▶ To do: Down to the last line, the material below should be reproduced exactly.

Data excerpt: Begin

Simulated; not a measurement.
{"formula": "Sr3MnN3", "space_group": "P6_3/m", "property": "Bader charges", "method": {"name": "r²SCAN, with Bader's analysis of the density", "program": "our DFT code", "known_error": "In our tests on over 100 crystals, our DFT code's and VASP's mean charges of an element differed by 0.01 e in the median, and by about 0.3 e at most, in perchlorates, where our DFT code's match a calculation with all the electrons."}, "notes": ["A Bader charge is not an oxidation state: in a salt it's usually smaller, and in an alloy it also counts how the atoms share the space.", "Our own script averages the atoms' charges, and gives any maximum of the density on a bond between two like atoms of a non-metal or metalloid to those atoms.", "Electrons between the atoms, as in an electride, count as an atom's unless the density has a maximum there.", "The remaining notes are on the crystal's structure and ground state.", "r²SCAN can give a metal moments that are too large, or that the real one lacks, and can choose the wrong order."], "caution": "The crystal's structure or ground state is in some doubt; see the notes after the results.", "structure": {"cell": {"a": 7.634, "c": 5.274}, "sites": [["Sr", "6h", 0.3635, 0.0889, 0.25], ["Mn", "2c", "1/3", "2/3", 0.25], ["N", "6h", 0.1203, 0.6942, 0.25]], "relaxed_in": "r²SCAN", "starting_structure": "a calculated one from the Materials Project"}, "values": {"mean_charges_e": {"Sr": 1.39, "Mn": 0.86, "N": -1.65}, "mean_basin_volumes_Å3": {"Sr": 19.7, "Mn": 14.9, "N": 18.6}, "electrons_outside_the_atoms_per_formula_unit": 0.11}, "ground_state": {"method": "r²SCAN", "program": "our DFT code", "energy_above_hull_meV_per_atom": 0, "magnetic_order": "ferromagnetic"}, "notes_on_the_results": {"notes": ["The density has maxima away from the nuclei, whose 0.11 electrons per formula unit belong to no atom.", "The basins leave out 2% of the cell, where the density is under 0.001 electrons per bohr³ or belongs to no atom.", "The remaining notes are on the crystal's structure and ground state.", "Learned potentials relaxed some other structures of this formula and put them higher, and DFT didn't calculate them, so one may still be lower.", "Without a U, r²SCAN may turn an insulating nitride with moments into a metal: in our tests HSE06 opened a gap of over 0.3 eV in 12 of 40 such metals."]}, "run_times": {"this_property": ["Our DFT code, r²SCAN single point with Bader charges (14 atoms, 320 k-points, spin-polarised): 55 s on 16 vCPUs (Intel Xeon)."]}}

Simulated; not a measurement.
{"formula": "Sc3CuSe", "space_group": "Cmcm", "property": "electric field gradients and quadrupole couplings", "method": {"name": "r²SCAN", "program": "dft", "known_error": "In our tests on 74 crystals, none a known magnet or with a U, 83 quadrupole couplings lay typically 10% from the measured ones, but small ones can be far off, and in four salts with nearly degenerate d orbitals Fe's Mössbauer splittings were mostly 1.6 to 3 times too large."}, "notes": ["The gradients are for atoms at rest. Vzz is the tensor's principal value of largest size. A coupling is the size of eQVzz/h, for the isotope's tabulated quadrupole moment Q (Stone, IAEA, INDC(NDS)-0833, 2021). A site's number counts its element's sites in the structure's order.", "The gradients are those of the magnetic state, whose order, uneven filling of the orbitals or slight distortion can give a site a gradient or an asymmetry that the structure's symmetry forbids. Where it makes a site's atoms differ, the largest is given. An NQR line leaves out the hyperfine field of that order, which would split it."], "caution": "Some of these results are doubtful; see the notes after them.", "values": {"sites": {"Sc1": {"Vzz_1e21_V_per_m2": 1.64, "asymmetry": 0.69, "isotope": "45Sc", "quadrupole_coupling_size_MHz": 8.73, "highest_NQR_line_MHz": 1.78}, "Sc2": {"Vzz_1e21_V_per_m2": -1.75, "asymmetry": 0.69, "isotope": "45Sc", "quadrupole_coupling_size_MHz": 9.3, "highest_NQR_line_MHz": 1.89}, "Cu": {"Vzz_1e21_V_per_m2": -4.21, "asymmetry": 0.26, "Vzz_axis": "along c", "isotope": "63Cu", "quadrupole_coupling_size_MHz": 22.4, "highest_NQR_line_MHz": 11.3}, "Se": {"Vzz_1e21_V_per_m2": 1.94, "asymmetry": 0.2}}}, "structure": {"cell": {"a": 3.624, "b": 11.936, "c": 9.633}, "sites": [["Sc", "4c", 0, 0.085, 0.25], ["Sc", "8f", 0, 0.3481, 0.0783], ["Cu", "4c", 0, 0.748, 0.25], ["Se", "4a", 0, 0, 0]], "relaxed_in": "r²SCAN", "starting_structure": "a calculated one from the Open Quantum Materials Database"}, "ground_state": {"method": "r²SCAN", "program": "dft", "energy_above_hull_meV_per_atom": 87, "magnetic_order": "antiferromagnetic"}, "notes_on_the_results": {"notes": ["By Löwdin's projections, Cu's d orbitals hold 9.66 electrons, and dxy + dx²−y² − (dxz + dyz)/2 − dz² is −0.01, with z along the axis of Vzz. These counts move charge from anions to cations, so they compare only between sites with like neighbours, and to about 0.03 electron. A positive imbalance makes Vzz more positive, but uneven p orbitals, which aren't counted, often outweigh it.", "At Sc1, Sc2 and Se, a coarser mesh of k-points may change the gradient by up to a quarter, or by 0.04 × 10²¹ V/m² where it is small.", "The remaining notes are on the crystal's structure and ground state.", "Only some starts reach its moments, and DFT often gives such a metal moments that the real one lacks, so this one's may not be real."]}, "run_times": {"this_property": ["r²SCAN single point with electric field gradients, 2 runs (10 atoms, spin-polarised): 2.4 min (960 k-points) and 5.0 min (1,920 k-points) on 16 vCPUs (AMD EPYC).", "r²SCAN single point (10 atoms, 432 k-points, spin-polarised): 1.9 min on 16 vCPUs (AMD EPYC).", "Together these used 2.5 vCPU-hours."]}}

Data excerpt: End

▶ Solution for this exercise:
Simulated; not a measurement.
{"formula": "Sr3MnN3", "space_group": "P6_3/m", "property": "Bader charges", "method": {"name": "r²SCAN, with Bader's analysis of the density", "program": "our DFT code", "known_error": "In our tests on over 100 crystals, our DFT code's and VASP's mean charges of an element differed by 0.01 e in the median, and by about 0.3 e at most, in perchlorates, where our DFT code's match a calculation with all the electrons."}, "notes": ["A Bader charge is not an oxidation state: in a salt it's usually smaller, and in an alloy it also counts how the atoms share the space.", "Our own script averages the atoms' charges, and gives any maximum of the density on a bond between two like atoms of a non-metal or metalloid to those atoms.", "Electrons between the atoms, as in an electride, count as an atom's unless the density has a maximum there.", "The remaining notes are on the crystal's structure and ground state.", "r²SCAN can give a metal moments that are too large, or that the real one lacks, and can choose the wrong order."], "caution": "The crystal's structure or ground state is in some doubt; see the notes after the results.", "structure": {"cell": {"a": 7.634, "c": 5.274}, "sites": [["Sr", "6h", 0.3635, 0.0889, 0.25], ["Mn", "2c", "1/3", "2/3", 0.25], ["N", "6h", 0.1203, 0.6942, 0.25]], "relaxed_in": "r²SCAN", "starting_structure": "a calculated one from the Materials Project"}, "values": {"mean_charges_e": {"Sr": 1.39, "Mn": 0.86, "N": -1.65}, "mean_basin_volumes_Å3": {"Sr": 19.7, "Mn": 14.9, "N": 18.6}, "electrons_outside_the_atoms_per_formula_unit": 0.11}, "ground_state": {"method": "r²SCAN", "program": "our DFT code", "energy_above_hull_meV_per_atom": 0, "magnetic_order": "ferromagnetic"}, "notes_on_the_results": {"notes": ["The density has maxima away from the nuclei, whose 0.11 electrons per formula unit belong to no atom.", "The basins leave out 2% of the cell, where the density is under 0.001 electrons per bohr³ or belongs to no atom.", "The remaining notes are on the crystal's structure and ground state.", "Learned potentials relaxed some other structures of this formula and put them higher, and DFT didn't calculate them, so one may still be lower.", "Without a U, r²SCAN may turn an insulating nitride with moments into a metal: in our tests HSE06 opened a gap of over 0.3 eV in 12 of 40 such metals."]}, "run_times": {"this_property": ["Our DFT code, r²SCAN single point with Bader charges (14 atoms, 320 k-points, spin-polarised): 55 s on 16 vCPUs (Intel Xeon)."]}}

Simulated; not a measurement.
{"formula": "Sc3CuSe", "space_group": "Cmcm", "property": "electric field gradients and quadrupole couplings", "method": {"name": "r²SCAN", "program": "dft", "known_error": "In our tests on 74 crystals, none a known magnet or with a U, 83 quadrupole couplings lay typically 10% from the measured ones, but small ones can be far off, and in four salts with nearly degenerate d orbitals Fe's Mössbauer splittings were mostly 1.6 to 3 times too large."}, "notes": ["The gradients are for atoms at rest. Vzz is the tensor's principal value of largest size. A coupling is the size of eQVzz/h, for the isotope's tabulated quadrupole moment Q (Stone, IAEA, INDC(NDS)-0833, 2021). A site's number counts its element's sites in the structure's order.", "The gradients are those of the magnetic state, whose order, uneven filling of the orbitals or slight distortion can give a site a gradient or an asymmetry that the structure's symmetry forbids. Where it makes a site's atoms differ, the largest is given. An NQR line leaves out the hyperfine field of that order, which would split it."], "caution": "Some of these results are doubtful; see the notes after them.", "values": {"sites": {"Sc1": {"Vzz_1e21_V_per_m2": 1.64, "asymmetry": 0.69, "isotope": "45Sc", "quadrupole_coupling_size_MHz": 8.73, "highest_NQR_line_MHz": 1.78}, "Sc2": {"Vzz_1e21_V_per_m2": -1.75, "asymmetry": 0.69, "isotope": "45Sc", "quadrupole_coupling_size_MHz": 9.3, "highest_NQR_line_MHz": 1.89}, "Cu": {"Vzz_1e21_V_per_m2": -4.21, "asymmetry": 0.26, "Vzz_axis": "along c", "isotope": "63Cu", "quadrupole_coupling_size_MHz": 22.4, "highest_NQR_line_MHz": 11.3}, "Se": {"Vzz_1e21_V_per_m2": 1.94, "asymmetry": 0.2}}}, "structure": {"cell": {"a": 3.624, "b": 11.936, "c": 9.633}, "sites": [["Sc", "4c", 0, 0.085, 0.25], ["Sc", "8f", 0, 0.3481, 0.0783], ["Cu", "4c", 0, 0.748, 0.25], ["Se", "4a", 0, 0, 0]], "relaxed_in": "r²SCAN", "starting_structure": "a calculated one from the Open Quantum Materials Database"}, "ground_state": {"method": "r²SCAN", "program": "dft", "energy_above_hull_meV_per_atom": 87, "magnetic_order": "antiferromagnetic"}, "notes_on_the_results": {"notes": ["By Löwdin's projections, Cu's d orbitals hold 9.66 electrons, and dxy + dx²−y² − (dxz + dyz)/2 − dz² is −0.01, with z along the axis of Vzz. These counts move charge from anions to cations, so they compare only between sites with like neighbours, and to about 0.03 electron. A positive imbalance makes Vzz more positive, but uneven p orbitals, which aren't counted, often outweigh it.", "At Sc1, Sc2 and Se, a coarser mesh of k-points may change the gradient by up to a quarter, or by 0.04 × 10²¹ V/m² where it is small.", "The remaining notes are on the crystal's structure and ground state.", "Only some starts reach its moments, and DFT often gives such a metal moments that the real one lacks, so this one's may not be real."]}, "run_times": {"this_property": ["r²SCAN single point with electric field gradients, 2 runs (10 atoms, spin-polarised): 2.4 min (960 k-points) and 5.0 min (1,920 k-points) on 16 vCPUs (AMD EPYC).", "r²SCAN single point (10 atoms, 432 k-points, spin-polarised): 1.9 min on 16 vCPUs (AMD EPYC).", "Together these used 2.5 vCPU-hours."]}}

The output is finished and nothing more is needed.